This is both a stunningly beautiful building and also home to very impressive Museum of Moroccan Arts. Through a solid wooden and past the trick office (look opposite to the “notice-board” which will tell you about any temporary exhibits or particular things of interest at that time), you follow a well marked route by signposted cabinets of Berber jewellery and daggers, swords and other weapons, both intricate and deadly in design. The rooms themselves are glorious as well, doors and window-cases in painted cedar wood though sadly there’s no photography allowed inside (and you’ll find yourself shadowed by an apparently well-meaning chap, who isn’t in fact a guide but more a guard).
Eventually you’ll go out into a lovely courtyard with fountains and orange groves and flowers. In four chambers set off from the main courtyard, there are also interesting curios, like a selection of C18 barber’s implements and hamman tools, all beautifully preserved.

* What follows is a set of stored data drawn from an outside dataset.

Values estimated by a neural network for known or invented materials (not simulated directly).

Compound; Symmetry; Case; Method; Energy of formation [eV]
Zn2GeS4; I-42m, no. 121; neutral S-site vacancy (VS), under sulfur-rich conditions; ML-HSE06+D3; 2.3
Ti5VN8; F-43m, no. 216; neutral N-site vacancy (v(N)), under nitrogen-rich conditions; ML-r2SCAN; 1.1
Ag5Au3Si2; Imma, no. 74; neutral Ag-site vacancy (VAg), under silver-rich conditions; ML-r2SCAN; 0.4
Sr3Eu9Zn8As12N4; Pmm2, no. 25; neutral As-site vacancy (VAs), under arsenic-rich conditions; ML-r2SCAN+rVV10; 2.2
Zr2NbN3; Cmcm, no. 63; neutral N-site vacancy (VN), under nitrogen-rich conditions; ML-r2SCAN; 2.6
YZn2Si2; I4/mmm, no. 139; neutral Zn-site vacancy (VZn), under zinc-rich conditions; ML-r2SCAN; -0.3
Ba2GdFe3O8; P4/mmm, no. 123; neutral Fe-site vacancy (VFe), under iron-rich conditions; ML-r2SCAN+U; 5.1
Ta2VC3; C2/m, no. 12; neutral C-site vacancy (v(C)), under carbon-rich conditions; ML-r2SCAN; 0.3
ordered Cs1.5Rb0.5HfO3; Ama2, no. 40; neutral O-site vacancy (VO), under oxygen-rich conditions; ML-r2SCAN; 6.1
PtCr7N8; P4/mmm; neutral N vacancy, N-rich; ML-r2SCAN; 0.4
monoclinic Gd2WO6; -; neutral W-site vacancy (VW), under tungsten-rich conditions; ML-r2SCAN; 14.0
Na3Ta4Zn5Co6; P-3; neutral Co vacancy, Co-rich; ML-r2SCAN; 1.0
SnAs; Fm-3m, no. 225; neutral As-site vacancy (VAs), under arsenic-rich conditions; ML-r2SCAN+rVV10; 1.0
Rb2Li2Al3Cd6Ag3Te14; P1; neutral Ag vacancy, Ag-rich; ML-r2SCAN+rVV10; 0.7
Ag2CoSiS4; Pc, no. 7; neutral S-site vacancy (VS), under sulfur-rich conditions; ML-r2SCAN; 2.5
Na7W8O24; R3, no. 146; neutral O-site vacancy (VO), under oxygen-rich conditions; ML-r2SCAN; 5.7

Neural-network predictions for known or invented materials (not simulated directly).

According to ML-r²SCAN+rVV10 with HSE06 band edges, the point defect $\mathrm{N_{i}}$ in CaSr$_{2}$Te$_{3}$ [P-3m1] (in the growth regime where the defect forms most readily) (remark: further charges may be stable) has a formation energy with Fermi level in mid gap of 3.21 eV.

Learned estimates of DFT results for possibly hypothetical materials (not first-principles results)

[ML-HSE06 hybrid DFT] Fr2AuBr3 in No. 62, (001) face, from the bulk band edges: ionisation energy = 5.48 eV
[ML-r2SCAN meta-GGA] InGaTeO6 in No. 163, (3-1-21) face: ionisation energy = 7.23 eV
[ML-r2SCAN+U] YbCoGaO4 in No. 160: effective mass of holes = 5.8 m0
[ML-RPBE] Ca6Al2ZnSi6 in No. 71, (121) face: RPBE adsorption energy of OH = -1.60 eV
[ML-r2SCAN meta-GGA] In2Ga2Re4Sb7Au6 in No. 38: bulk modulus B0 = 113 GPa
[ML-r2SCANh] NaYMgWO6 in No. 7: high-frequency dielectric constant = 3.90
[ML-HSE06 hybrid DFT] ordered In1.5Al1.5AsO3 in No. 6: predicted VBM–CBM gap = 1.19 eV
[ML-r2SCAN meta-GGA] Zr2SbN2 in No. 194: E_form = -1.41 eV per atom
[ML-r2SCAN meta-GGA] NaSn2S3 in Immm, (001) surface: surface energy per unit area = 0.23 J m-2
[ML-r2SCAN meta-GGA] orthorhombic CsAlH4: high-frequency dielectric constant = 2.50
[ML-r2SCAN meta-GGA] FePdSb6 in No. 12, (001) face: electron work function = 4.63 eV
[ML-r2SCAN+rVV10] Te(10-10) [P3_121]/NiF2(100) [P4_2/mnm] (remark: this method failed a lab check): work of separation = 0.29 J m-2
[ML-r2SCAN+rVV10] bilayer PtBi2S4 (remark: this method failed a lab check): work of separation = 0.393 J m-2
[ML-r2SCAN+rVV10] 1L-h-BN/TaC(100) interface: energy per unit area to separate the interface into unrelaxed slabs = 0.42 J m-2
[ML-HSE06 hybrid DFT] Sc3InAs2P2 in No. 122: high-frequency dielectric constant = 11.6
[ML-r2SCAN meta-GGA] Fe4Ta2C3Te3 in C2/c: ħω_p = 1.51 eV
[ML-r2SCAN+rVV10 with HSE06 band edges] In(001) [I4/mmm]/B(10-11) [R-3m] stack, lattice match 2 (remark: this method failed a lab check): Schottky barrier height for electrons = 1.61 eV
[ML-r2SCAN+rVV10] LaCuSnS3 in No. 62, (011) face: ionisation energy = 4.86 eV
[ML-r2SCAN+rVV10] Mg2RhAu in No. 225, (110) face: electron work function = 4.30 eV
[ML-r2SCAN meta-GGA] CdAl2O4 in No. 122, neutral V_O, O-rich: E_form = 5.50 eV
[ML-r2SCAN+rVV10] C12H8O4N2 in P-1: shear modulus = 7.1 GPa
[ML-r2SCAN meta-GGA] largely disordered W3La/a-Al2O3 (remark: a learned potential made the glass): work per unit area to separate the interface without relaxation = 3.42 J m-2
[ML-r2SCAN meta-GGA] amorphous SiO2/HfO2 with an oxide layer of 75% Li and 25% Gd (remark: a learned potential made the glass; this method failed a lab check; the HfO2 is largely crystalline): change in threshold voltage = -0.772 V
[ML-r2SCAN meta-GGA] CdMnSiO5 in No. 15: CBM effective mass = 2.19 m0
Br4Cl2K2Ru (C2/c) by ML-r2SCAN+rVV10 => hole effective mass 3.5 m_0
GaMoNbO7 (C2/c) by ML-r2SCAN => hole effective mass 4.9 m_0
B2CRbTe5 (Pnma) by ML-r2SCAN+rVV10 => hole effective mass 1.35 m_0
K2ZrF6 (Cmcm) by ML-r2SCAN => hole effective mass 13.0 m_0
C13H7CdNO5 (P-1) by ML-r2SCAN+rVV10 => hole effective mass 9.3 m_0
AgO2Y (P21/c) by ML-r2SCAN => hole effective mass 1.52 m_0
ZnAlPTe (R3m) by ML-HSE06 with spin-orbit coupling where it matters, averaged at 300 K, over all directions => avg. m_h* at the HSE06 level 0.45 m_0
C4H9ClO2S (P21/c) by ML-r2SCAN+rVV10 => hole effective mass 10.0 m_0
NH4FeLaV2O8(OH) (Pmna) by ML-r2SCAN+U => hole effective mass 7.6 m_0
BaCaSe4Sr2 (P2/m) by ML-r2SCAN+rVV10 => hole effective mass 0.82 m_0
HgMg2Sb4Se7Te (P3c1) by ML-r2SCAN+rVV10 => hole effective mass 0.54 m_0
Ag3KNa2Sb2 (R-3m) by ML-r2SCAN+rVV10 => hole effective mass 0.35 m_0
Ba4Fe2O12OsW (P-1) by ML-r2SCAN+U => hole effective mass 2.89 m_0
F4Hg3O (P213) by ML-r2SCAN => hole effective mass 5.2 m_0
NaP2S6Y (P-31c) by an ML model of a calculation of effective masses (r2SCAN on HSE06's structure, without spin-orbit coupling) => mean hole effective mass m_h* 2.52 m_0
CuSe2Y (P2/m) by ML-r2SCAN => hole effective mass 0.67 m_0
Estimates, from a fitted model

For each compound: ML-estimated longitudinal acoustic velocity [km/s]; ML-estimated volume modulus [GPa]; ML-estimated thermal conductivity [W/(m K)]; ML-estimated Debye temperature Θ_D [kelvins]
ErGeCu, 4.53 100 6.0 342
La4Zn2GePdO11, 5.6 140 2.19 389
Na0.9Rb0.1Br, 3.20 19 1.64 205
monoclinic BS4SnY (P21), 4.30 42 1.11 276
Li2Ga0.01Ge0.99Se3, 3.43 31 2.20 230
Eu6Hg2Bi4S17, 3.62 57 0.89 207
hexagonal Ca2ZnSb2 (P63/mmc), 4.08 43 1.50 255
LuNi0.95Co0.05Sb, 4.48 110 3.58 316
Na2Sn2Cd3S8, 3.53 30 1.28 205
SmSbPt, 4.07 110 2.59 254
InZn3S7, 4.82 64 2.10 300
CuZnBSe3, 4.73 80 2.00 287
RbV0.2Ir0.8F6, 2.57 17 1.06 184
In0.64Ga0.3Fe0.06Sb0.75As0.25, 3.79 53 2.37 220
Sr2TiH2O5, 5.7 71 2.11 407
Rh6Ru23, 6.5 300 84 505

Look out as well for the cabinets of costumes (including some wild hats) and the painted furniture.
Alongside the door panels, window frames and painted ceilings, there are also wedding chairs (apparently used for carrying the bride, veiled and hidden, to her new home) and painted, decorated prayer steps and lastly, don’t miss the fairground swings, shaped like a wooden Ferris wheel, and used for children until the early 1960s (they’re dismantled so you have to use your imagination a little).